The Beginning of Daniel Shays’ Rebellion

From the lecture series: America's Founding Fathers

By Allen C. Guelzo, Ph. D., Gettysburg College

The new taxation policy in Massachusetts was a disaster for the farming community. In 1782, Samuel Ely had led a public outburst on tax hike in western Massachusetts’s Hampshire County. Four years later, another outburst occurred. This time, even the Confederation Congress had to take notice of it.

A vintage drawing showing a scene from Northampton.
In 1786, Northampton was one of the places where the angry crowd of men had stopped the proceedings of the courthouse. (Image: Scan by NYPL/Public domain)

The Problem in Hampshire County

It began in Hampshire County, when the county court of general sessions opened in the county seat of Northampton at the end of August 1786. When the court’s three judges arrived at the courthouse door, they were stopped by an angry crowd of several hundred men led by Captain Joseph Hines, Captain Joel Billings, and Deacon John Thompson.

The judges tried opening the court session at the house of Captain Samuel Clark, innholder in Northampton, but there, the judges announced that all cases would be continued to the next session in November.

The next week, the county court in Worcester, less than 50 miles from Boston, was closed down by another angry, armed mob. A mob of 300 men and upwards took possession of the courthouse.

And, as in Northampton, so in Worcester: The Court of Common Pleas adjourned sine die and the Court of Sessions to the 21st of November.

This is a transcript from the video series America’s Founding Fathers. Watch it now, on Wondrium.

More Trouble for the Courts

When the Middlesex County court of General Sessions tried to open in Concord, only 20 miles from Boston, on September 11, 1786, Captain Job Shattuck with several hundred men prevented a session of the courts in Middlesex County.

The judges called for the assistance of the local militia, but the militia balked, and the judges were eventually advised to leave town for their own good.

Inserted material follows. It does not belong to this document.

Computed values

When Ga₂In₃Sr (Immm, No. 71) is calculated with r²SCAN, the electrons per atom (filled shells, In 5s) is 1.2, the band centre from the Fermi level (filled shells, In 5s) is -5.18 eV, the electrons per atom (filled shells, In 5p) is 1.9, the band centre from the Fermi level (filled shells, In 5p) is -3.26 eV, the electrons per atom (filled shells, Ga 4s) is 1.2 and the band centre from the Fermi level (filled shells, Ga 4s) is -6.26 eV. When CsSeO₂Cl (P2₁/m, No. 11) is calculated with r²SCAN, the electrons per atom (filled shells, Cs 5p) is 6.0, the band centre from the valence band top (filled shells, Cs 5p) is -6.11 eV, the electrons per atom (filled shells, Se 4p) is 2.3, the band centre from the valence band top (filled shells, Se 4p) is -4.43 eV, the electrons per atom (filled shells, Cl 3p) is 5.5 and the band centre from the valence band top (filled shells, Cl 3p) is -1.46 eV. When Zn₃Ho (Pnma, No. 62) is calculated with r²SCAN, the electrons per atom (filled shells, Ho 5d) is 2.9, the band centre from the Fermi level (filled shells, Ho 5d) is -2.07 eV, the electrons per atom (filled shells, Zn 3d) is 9.9 and the band centre from the Fermi level (filled shells, Zn 3d) is -7.34 eV. When IrSr₃Ba (Pmn2₁, No. 31) is calculated with r2SCAN+rVV10, the electrons per atom (filled shells, Ba 5p) is 6.0, the band centre from the Fermi level (filled shells, Ba 5p) is -14.15 eV, the electrons per atom (filled shells, Ir 5d) is 8.9 and the band centre from the Fermi level (filled shells, Ir 5d) is -1.76 eV. When MnBi₂YO₆ (P1, No. 1) is calculated with r2SCAN+U, the electrons per atom (filled shells, Y 4d) is 1.2, the band centre from the valence band top (filled shells, Y 4d) is -3.42 eV, the electrons per atom (filled shells, Bi 6s) is 1.7, the band centre from the valence band top (filled shells, Bi 6s) is -8.60 eV, the electrons per atom (filled shells, Bi 6p) is 1.4 and the band centre from the valence band top (filled shells, Bi 6p) is -3.68 eV. When IrLa₂Ge₃ (Pmm2, No. 25) is calculated with r²SCAN, the electrons per atom (filled shells, Ge 4s) is 1.3, the band centre from the Fermi level (filled shells, Ge 4s) is -8.85 eV, the electrons per atom (filled shells, Ge 4p) is 2.8 and the band centre from the Fermi level (filled shells, Ge 4p) is -3.02 eV. We ran r²SCAN on Li2MnVSe4 (P2/m) and found that its electrons per atom (filled shells, Mn 3d) is 5.3, its band centre from the Fermi level (filled shells, Mn 3d) is -3.49 eV, its electrons per atom (filled shells, V 3d) is 3.6, its band centre from the Fermi level (filled shells, V 3d) is -1.94 eV, its electrons per atom (filled shells, Se 4p) is 4.9 and its band centre from the Fermi level (filled shells, Se 4p) is -3.06 eV. We ran r²SCAN on GaNi₂P (P2₁/c, No. 14) and found that its electrons per atom (filled shells, P 3p) is 3.6 and its band centre from the Fermi level (filled shells, P 3p) is -5.26 eV. When Cu₂CaO₄ (Pmna, No. 53) is calculated with r²SCAN, the electrons per atom (filled shells, Cu 3d) is 9.0, the band centre from the valence band top (filled shells, Cu 3d) is -2.90 eV, the electrons per atom (filled shells, O 2p) is 5.0 and the band centre from the valence band top (filled shells, O 2p) is -2.50 eV. When Al₄Ga₂PtLa (P4/mmm, No. 123) is calculated with r²SCAN, the electrons per atom (filled shells, Ga 4s) is 1.0, the band centre from the Fermi level (filled shells, Ga 4s) is -7.19 eV, the electrons per atom (filled shells, Ga 4p) is 2.3, the band centre from the Fermi level (filled shells, Ga 4p) is -3.10 eV, the electrons per atom (filled shells, Al 3p) is 2.0 and the band centre from the Fermi level (filled shells, Al 3p) is -3.93 eV. When W₂Ta₃Ti₂ (C2/m, No. 12) is calculated with r²SCAN, the electrons per atom (filled shells, Ti 3d) is 2.9, the band centre from the Fermi level (filled shells, Ti 3d) is -1.38 eV, the electrons per atom (filled shells, Ta 5d) is 4.1, the band centre from the Fermi level (filled shells, Ta 5d) is -1.88 eV, the electrons per atom (filled shells, W 5d) is 5.1 and the band centre from the Fermi level (filled shells, W 5d) is -2.14 eV. We ran r²SCAN on LaSbO₂Se (Cmcm, No. 63) and found that its electrons per atom (filled shells, La 5d) is 1.5, its band centre from the valence band top (filled shells, La 5d) is -3.05 eV, its electrons per atom (filled shells, La 4f) is 0.2, its band centre from the valence band top (filled shells, La 4f) is -1.77 eV, its electrons per atom (filled shells, Sb 5s) is 1.5 and its band centre from the valence band top (filled shells, Sb 5s) is -6.88 eV.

Two weeks later, when the Supreme Judicial Court of Massachusetts tried to open its session in Springfield, Massachusetts, it took the precaution of having the Hampshire County militia turned out in force under its commander, General William Shepard of Westfield. The troops began to assemble on the 23rd, when about 120 of them took possession of the courthouse, and before the session of the court commenced, 1,000 or more were on the ground.

But this time their opponents had acquired still greater numbers, and a leader in the form of Captain Daniel Shays.

Learn more about Benjamin Franklin and the framing of the Constitution.

Daniel Shays: The Patriot

A vintage portrait of Daniel Shays.
Daniel Shays had served in the Massachusetts militia at Bunker Hill and Ticonderoga in 1775. (Image: Richard Miller Devens/Public domain)

Born in 1747 in Hopkinton, Massachusetts, Shays had served in the Massachusetts militia at Bunker Hill and Ticonderoga in 1775, and was then commissioned as a captain in the 5th Massachusetts Regiment, and fought under General Horatio Gates at the battle of Saratoga.

He was singled out for recognition by the Marquis de Lafayette with the award of a presentation sword. But, like so many of his fellow officers, Shays was paid only fitfully, and in 1780, he was forced to pawn Lafayette’s  sword and resign his commission.

He simply lacked the money to keep up appearances as an officer and a gentleman. He moved to Pelham, Massachusetts, where he managed to eke out a living as a small farmer on 251 rocky and unproductive acres.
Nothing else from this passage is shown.